USD currency value will not likely continue to decline rapidly vs.the Yen nor the Euro nor the Ren Mi Bi from now in Oct 2009 to mid 2010. It is in the best interests of China to keep the USD strong or at least stable/stagnant against other key global currencies as well as the Ren Mi Bi. Why? It is simply because China's central bank holds way too much USD-denominated US-Treasury bonds as reserves, and therefore any further decline in USD value will not be good to China's wealth.
It is also in the best interest of Japan not to let the USD keep falling since the expensive Yen is now taking a toll on Japanese exports/ (Who wants to import and buy Japanese products in the US if the exchange rate is way too high?) Japanese exporters are facing not only an expensive Yen vs. USD exchange rate but also significant competition from Chinese exporters and other Asia Pacific exporters. Furthermore, Japan is the second biggest holder of USD-denominated US-Treasury bonds behind China. Hence, the catastrophic view by many forex forecasters that USD will continue to decline rapidly (after a huge 15% decline so far in 2009) is, in my view, too pessimistic and unwarranted at least between now and mid 2010.

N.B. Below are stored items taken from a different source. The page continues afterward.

Machine-learning estimates.

[ML-TASK] Y4Si3GeSe12 (P21212): estimated band gap = 2.31 eV
[ML-HSE06] triclinic Y4MnOSe6 (P-1): electronic permittivity = 7.07
[ML-HSE06 + SOC] In0.8125Al0.125Ga0.0625As/In0.625Al0.375As0.75Sb0.25 on InP(001) (remark: this method failed a lab check): hole barrier from the first layer into the second = -0.19 eV
[ML-r2SCAN] tetragonal Na3LiTeO5 (I-4): shear modulus = 36.6 GPa
[ML-r2SCAN] EuIrIn4 (Cmcm): bulk modulus = 70 GPa
[ML-r2SCAN] monoclinic Li5SiP3 (Cc), (1 1 -1) facet, from the bulk band edges: ionization potential = 3.80 eV
[ML-r2SCAN] hexagonal TaSi2 (P6222), neutral Ta vacancy, Ta-rich: defect formation energy = 3.62 eV
[ML-r2SCAN] Zr3Cu4Si2 contact to CdSe(000-1): interface energy = -0.33 J/m²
{"compound": "Ti2Th2N3", "space_group": "C2/m", "method": "ML-r²SCAN", "resistivity at 300 K [μΩ cm]": 49}
{"compound": "Zr3W/a-Al2O3 stack", "method": "ML-r²SCAN", "remark": "a learned potential made the glass", "unrelaxed work of separation [J/m²]": 3.58}
{"compound": "tetragonal VZn2Sn", "space_group": "P4/mmm, #123", "method": "ML-r²SCAN", "estimated band gap [eV]": 0.00}
{"compound": "InAs(110) covered by Pt6Si5(001)", "method": "ML-r2SCAN+rVV10", "remark": "this method failed a lab check", "work of separation [J/m²]": 1.57}
{"compound": "monoclinic Rb2TiBr4Cl2", "space_group": "C2/m, #12", "method": "ML-r2SCAN+rVV10", "electron effective mass [m_e]": 2.72}
{"compound": "non-crystalline Si34Sb6Se60 (at.%)", "method": "ML-r2SCAN+D3", "remark": "a learned potential made the glass", "formation energy [eV/atom]": -0.32}
{"compound": "monoclinic KLaTi2O6", "space_group": "C2/c, #15", "system": "lanthanum hopping between interstitial positions, ion charge: 2, path: the easiest", "method": "ML-r2SCAN on a learned potential's paths", "migration barrier [eV]": 1.21}
{"compound": "tetragonal Cs3USe8", "space_group": "I-42m, #121", "method": "ML-r2SCAN+rVV10", "estimated band gap [eV]": 1.06}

Estimates, from a fitted model

ML-estimated band gap [eV]:
CsAgZrO3: 3.39
FeTa3B4H3O16: 2.74
NiSb1.98Ta0.02O6: 2.82
Cs2SnCl5.8Br0.2: 4.46
cubic LiI0.6Br0.4 (Fm-3m): 6.08
hexagonal RbHgAs (P63/mmc): 0.20
Zn0.947Eu0.06Te0.945Sb0.049: 1.81
ZrMgEu2O6: 3.06
Ba0.85Sr0.15Se2H2O8: 4.95
Al0.99Ga0.01Sb0.99P0.01: 1.59
AgGeNO: 2.45
TbAs2BiO8: 3.71
BiCl6NaRb2: 3.19
C0.7N0.3: 3.33
Li0.2Na0.8MgAs: 1.28
TmV2Cu2Bi5O16: 1.88
SrBi6OsI12: 0.80
RbMoClO3: 3.32
Cs2P2PtSe6: 1.55
Ti0.73Fe0.27O2: 2.12
Ba2Nd0.1Sm0.9InTe5: 1.33
Y2S2Se: 2.87
Mn2MoSeO7: 3.07
Na14Al4S0.65O12.35: 3.99
Rb0.3Gd2Na3.7Se5: 2.53
Pr3TeO6Cl3: 3.58
Zn2.95Mg0.05N2: 1.39
cubic Ag2Ca3Ge2Se8 (I-43d): 1.95
Zn6O5I1.5Cl0.5: 3.60
BaMn0.01Re0.99H9: 3.30
AsIn3S3: 1.66
rhombohedral LaMoN3 (R3c): 1.08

Crystal; Symmetry; Method; Remark; Result
BaAu2O4(100) [I4_1/a] with a LaRu2(110) [Fd-3m] overlayer; -; ML-r²SCAN+rVV10 with HSE06 band edges; this method failed a lab check; n-type Schottky barrier height 0.9 eV
AgCoCr2O8; C2/m; ML-r²SCAN+U; -; valence-band hole effective mass 3 m_0
TiHfGaN; P-3m1; ML-r²SCAN; -; shear modulus 115 GPa
monolayer GaTe on NiAl(110); -; ML-r²SCAN+rVV10 with HSE06 band edges; this method failed a lab check; n-type Schottky barrier height 0.6 eV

| compound | space group | method | refractive index at long wavelengths |
|---|---|---|---|
| Ba3Zn6Hg2P6O25 | P-1, no. 2 | ML-r²SCAN shifted to the HSE06 gap | 1.75 |
| CsNaMgTl3F9 | Pm, no. 6 | ML-r²SCAN shifted to the HSE06 gap | 1.68 |
| Rb4AuBr3 | P21/m | ML-r²SCAN+rVV10 shifted to the HSE06 gap | 1.77 |
| KAgPuTe3 | Cmcm, no. 63 | ML-r²SCAN+rVV10 shifted to the HSE06 gap | 3.36 |
| K2Mn3AgBS6 | C2/c, no. 15 | ML-r²SCAN+rVV10 shifted to the HSE06 gap | 2.20 |
| Sc2BC2F | Pnma | ML-r²SCAN shifted to the HSE06 gap | 2.83 |
| C14H14N2NiO5S2 | P-1, no. 2 | ML-r²SCAN shifted to the HSE06 gap | 1.79 |
| Fe15O28 | P-1, no. 2 | ML-r²SCAN+U shifted to the HSE06 gap | 2.72 |
| C24H20I8N2 | P-1, no. 2 | ML-r²SCAN+rVV10 shifted to the HSE06 gap | 2.18 |
| GeO | F-43m | ML-r²SCAN shifted to the HSE06 gap | 2.23 |
| La6ReO12 | R-3, no. 148 | ML-r²SCAN shifted to the HSE06 gap | 2.09 |
| CaAg2GeSe4 | I222, no. 23 | ML-r²SCAN+rVV10 shifted to the HSE06 gap | 2.79 |
| SnOF2 | P21/c, no. 14 | ML-r²SCAN shifted to the HSE06 gap | 1.66 |
| LaPa7O19 | P-6c2, no. 188 | ML-r²SCAN shifted to the HSE06 gap | 2.18 |
| NaScSnBr6 | P312, no. 149 | ML-r²SCAN+rVV10 shifted to the HSE06 gap | 2.04 |
| AgCdPS4 | Fmm2 | ML-r²SCAN shifted to the HSE06 gap | 2.31 |
| K2LiScF6 | Fm-3m, no. 225 | ML-r²SCAN shifted to the HSE06 gap | 1.451 |
| Ag2MnF5 | C2/c, no. 15 | ML-r²SCAN+U shifted to the HSE06 gap | 1.68 |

This does not mean USD's value will right away go back up rapidly against the Euro, Yen, Pound, South Korean Won, Australian Dollar, and Swiss Frank, etc. Instead, we foresee that USD currency value will fluctuate within a horizontal range (stagnation or slight decline of 5% decline per year max over the next 10 years but not declining too much further this year and in 2010) vs. other key global currencies which will allow US exporters to take advantage to rejuvenate and grow their export to Asia Pacific, Japan, and the Euro zone. This is why the US trade deficits have been declining almost every month in year 2009 -- a favorable fact to US economic recovery process that investors should be well aware of.